Filed under Fibre preparation, Spinning

6 responses to “Preparing Suffolk Fibre for Tuff Sock Spinning

  1. It always amazes me how beautiful yarn can emerge from such a filthy, dirty, messy fleece! And I’ve had quite a lot of those, so I know!!

    Liked by 1 person

  2. Rebecca

    Good on you, being so dedicated to the tuff sock cause, to do battle with such VM. There is something quite triumphant about drawing forth a useful sock yarn in these conditions. I think we need a medal system as part of the project…yours would read ‘strength in adversity’!

    Liked by 2 people

    • Oh, this made me laugh.
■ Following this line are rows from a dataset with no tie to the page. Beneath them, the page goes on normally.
First-principles data

## NbMo2Se4Te2, ultrathin sheet
N12 results
remark: doubtful: the cell's symmetry or starting geometry may have kept it from a lower structure
near-Fermi-level density of states (DOS, window half-width ≈ 0.4 eV): 0.489 states/eV per atom

## BaYZn2Ge2 (P63/mmc), Al at the Zn position, 1 out of 12
MACE-MPA-0 (machine-learned potential) results
substitutional energy: 0.18 eV

## Rh5AgIn4 (P4/mmm)
DFT-PBEsol results
remark: without LO-TO splitting
maximum zone-center phonon frequency (no LO-TO splitting): 205 cm^-1

## WMn2Ga(110) surface (P4/mmm), film thickness 6.3 Å
DFT-HSE06 results
remark: doubtful: it includes the strain energy of another functional's geometry
surface energy σ: 1.56 J/m^2

## Nb6NiCu (I4/mmm)
DFT-PBEsol results
near-Fermi-level density of states (DOS, window half-width ≈ 0.2 eV): 1.039 states/eV per atom
GH: 45.65 GPa
Hill-averaged Young's modulus: 126.5 GPa
C11: 256.9 GPa
C12: 181.0 GPa
C13: 130.3 GPa

## 1T-CoSe2
r2SCAN+rVV10 results
near-Fermi-level density of states (DOS, window half-width ≈ 0.2 eV): 0.566 states/eV per atom
Fermi-surface average of vF: 4.490 10⁵ m/s

## Pb4Cd2Se5Te (P-3m1)
optB88-vdW results
formation enthalpy: -0.56 eV atom⁻¹

## Ac2ZnMnO6 (C2/m), neutral O vacancy (site 1 of 2), 30-atom cell
DFT-PBEsol results
total spin magnetic moment of the cell: 9 Bohr magnetons
maximum spin magnetic moment on a single atom: 2.828 Bohr magnetons

## AgAt(110) surface (F-43m), film thickness 11.7 Å
PET-MAD-S 1.6 (machine-learned potential) results
surface energy σ: -0.02 J/m^2

## CaSc4Ga5(110) surface (P4/mmm), film thickness 9.5 Å
DFT (LDA) results
remark: doubtful: it includes the strain energy of another functional's geometry
surface energy σ: 1.31 J/m^2

## La6GeBi2Te3 (C2/m), neutral Ge antisite on the Bi site, vs. pure elements, 36 atoms/cell
DFT (LDA) results
remark: doubtful: it includes the strain energy of another functional's geometry
defect formation energy: 0.70 eV

## ZrNiSi (Imm2), (100) surface, 3.9 Å film
DFT-r2SCAN results
theoretical E_gap: 0.00 eV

Calculated properties

[RPBE//rev-vdW-DF2] atomic H adsorbed on Al-terminated θ-CuAl2(001) precovered with 10.9 F per nm², A = 1.46 nm² (remark: the same calculation in rev-vdW-DF2 missed its lab check on clean surfaces; the surface itself rearranges; the layer has a lower arrangement that the search missed; the search may have missed a lower arrangement of the layer; may include a further rebuilding of the surface): formation energy (against H2(g)) = -0.05 eV, change in adsorption energy from the clean surface (positive if weaker) = -0.01 eV
[ωB97M-V//ωB97X-D3(BJ)] gaseous CFBr3, name: tribromofluoromethane (remark: not checked against measurements): adiabatic ionization energy (the cation is rearranged) = 10.29 eV, vertical electron affinity = 0.24 eV, adiabatic electron affinity = 1.32 eV, anion vertical detachment energy = 2.90 eV
[LC-ωPBE-D3(BJ)/SMD//B3LYP-D4 with no outer waters] the aqueous conversion of [Cd(OH)2(H2O)3] (distorted square pyramidal, singlet) to [Cd(OH)2(H2O)2] (seesaw, singlet), balanced by liquid water (remark: not checked against measurements): standard Gibbs energy change at 25 °C = -6.3 kJ/mol
[ωB97M-V/SMD//B3LYP-D4] aqueous-phase SiH2(OH)-GeH3, starting species, no attack yet on the dash-marked bond: Si-Ge Wiberg bond order (bond to the leaving group) = 0.96, intrinsic atomic orbital charge on the central Si = 0.92 e, intrinsic atomic orbital charge on the leaving Ge = 0.18 e, HOMO energy = -9.682 eV, LUMO energy (may be a diffuse state) = 0.951 eV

I went to Guild on Saturday and there was a new person there selling plaits of single breed wool, undoubtedly imported. And I lost my mind and bought two. Clearly there is some part of me that is dreaming of the trouble free spinning experience. Which unfortunately means I am dreaming of something prepared by a machine and probably far away. I have just spun an entire (local, hand washed by me) fleece that was slightly sticky. I only have myself to blame, but that doesn’t actually make the experience any more pleasant. Thanks for the medal, I am not sure I deserve one but in any case, I’ll take the laughs!

      Like

      • Rebecca

        How relieving to hear you fall off the wagon sometimes…ive been using some chemical solar dyes recently and revelling in the difference in labour, reliabilty and water usage. But i feel so naughty.

        Liked by 1 person

      • Sometimes I think I spend more time off the wagon than on it. And the organisation of the contemporary economy is such as to make decisions about sustainability complex and difficult. This is an area where there is so much thinking and work still to be done. Instead we are often given the impression there are just two choices–thoughtless consumption and zero waste. I know for sure I fall between these two poles, and I think feeling bad stops us getting closer to our goals pretty often. Maybe this would be rich ground for a future collaboration?